Bono Pushes for Debt Relief

ByABC News
September 22, 2000, 7:38 PM

September 22 -- U2 frontman Bono was in Washington, D.C., on Thursday, at a news conference on the steps of the U.S. Congress appealing to the government to increase the amount of debt relief provided to impoverished nations. The singer, a key proponent of the Jubilee 2000 campaign, which encourages the world's wealthiest nations to drop dept owed to them by Third World countries, was accompanied by U.S. Treasury Secretary Lawrence Summers and others, including Republican senator Orrin Hatch.

The Clinton administration has requested Congress to authorize payment of $435 million over two years to pay the United States' share of the Heavily Indebted Poor Countries Initiative, which aims to ease or forgive the crippling debt burdens of some of the poorest nations. However, the House of Representatives and the Senate both have balked at appropriating the full amount.

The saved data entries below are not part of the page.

Simulation summary

formula	symmetry	system	functional	frequency below which phonons contribute 50% of κL [cm-1]	frequency below which phonons contribute 90% of κL [cm-1]
Au2InGaO6	C2/c	at 300 K	r2SCAN meta-GGA	61	185
Tl2MnSnTe4	I-42m	at 300 K	r2SCAN+rVV10	23	172
SrYO(BO3)	Pnma	at 300 K	r2SCAN meta-GGA	61	203
wulfenite (PbMoO4)	I41/a	at 300 K	r2SCAN meta-GGA	47	326
Ba3In2As4	C2/c	at 600 K	r2SCAN+rVV10	27	82
CaAsP	Pm	at 300 K	r2SCAN meta-GGA	60	142
Y2MnSnO6	R3	at 300 K	r2SCAN+U	59	158
orthorhombic Bi₂NiO₆	Pnnm	at 600 K	r2SCAN+U	61	115
KNaNdNbO5	P4/nmm	at 300 K	r2SCAN meta-GGA	50	308
Ba2Si3O8	P21	at 300 K	r2SCAN meta-GGA	43	495
monoclinic Sn₅O₆	P2₁/c	at 300 K	r2SCAN+rVV10	41	151
orthorhombic CrSbO₄	Cmmm	at 600 K	r2SCAN+U	117	301
SrAg2SnSeS3	P1	at 300 K	r2SCAN+rVV10	27	97
L12 FeNi₃	-	at 300 K	r2SCAN meta-GGA	164	226
cubic NaSrRhH₆	F4̄3m	at 300 K	r2SCAN meta-GGA	59	108
rhombohedral Mg₄SnSi	R3̄m	at 600 K	r2SCAN meta-GGA	64	203
MgNi2TeO6	P21/c	at 300 K	r2SCAN+U	63	276
trigonal K₂PtC₂	P3̄m1	at 300 K	r2SCAN meta-GGA	57	419
cubic Ba₂PtZrO₆	Fm3̄m	at 300 K	r2SCAN meta-GGA	70	212
trigonal YRhTeO₆	P3̄1c	at 600 K	r2SCAN meta-GGA	75	190
Tl2HfSe3	P21/m	at 300 K	r2SCAN+rVV10	23	119
triclinic CoNb₂S₆	P1̄	at 600 K	r2SCAN+rVV10	76	195
cubic In₇GaP₈	F4̄3m	at 600 K	r2SCAN+rVV10	49	88
tetragonal MgZnO₂	I4̄2d	at 600 K	r2SCAN meta-GGA	73	190
tetragonal In₂SbAs	P4̄m2	at 300 K	r2SCAN+rVV10	31	73
tetragonal Gd₂Ge₂O₇	P4₁2₁2	at 600 K	r2SCAN meta-GGA	53	115
trigonal Mg₅TeSe₄	P3m1	at 300 K	r2SCAN+rVV10	54	97
spinel ZnGa₂O₄	-	at 300 K	r2SCAN meta-GGA	59	149
rhombohedral YOCl	R3̄m	at 300 K	r2SCAN+rVV10	76	154
monoclinic CuMoO₃F₂	P2₁/m	at 300 K	r2SCAN meta-GGA	89	604
trigonal Mg₃Ta₆O₁₁	P3̄m1	at 300 K	r2SCAN meta-GGA	56	120
orthorhombic CuCoGeS₄	Imma	at 600 K	r2SCAN meta-GGA	57	148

Instead, the House has set aside some $225 million and the Senate just $75 million in two different versions of foreign aid bills that have yet to be reconciled.

While Bono told the assembled that he was encouraged by the support he had seen in Washington, he voiced concerns about Congress actually coughing up the requisite dough.

"It's hard to get people in this town to agree on anything, and yet people have really come together on this," he said. "But until I see the $435 million, I'm going to be a bit skeptical."

He also joked that all his hard work lobbying for the cause would increase the number of complimentary tickets he'll have to dole out in the future to keep his new political bedfellows happy. "It's going to be a lot of tickets," he said. "Just the sight of Orrin Hatch in the mosh pit it's exciting." The band, which releases its new album, All That You Can't Leave Behind, on Oct. 31, is still finalizing plans for an upcoming world tour.

On Sept. 7, the Irish rock star delivered a petition with more than 21 million names including the Dalai Lama, Bishop Desmond Tutu, Muhammad Ali, and David Bowie to the United Nations Millennium Summit, urging them to cancel Third World debt.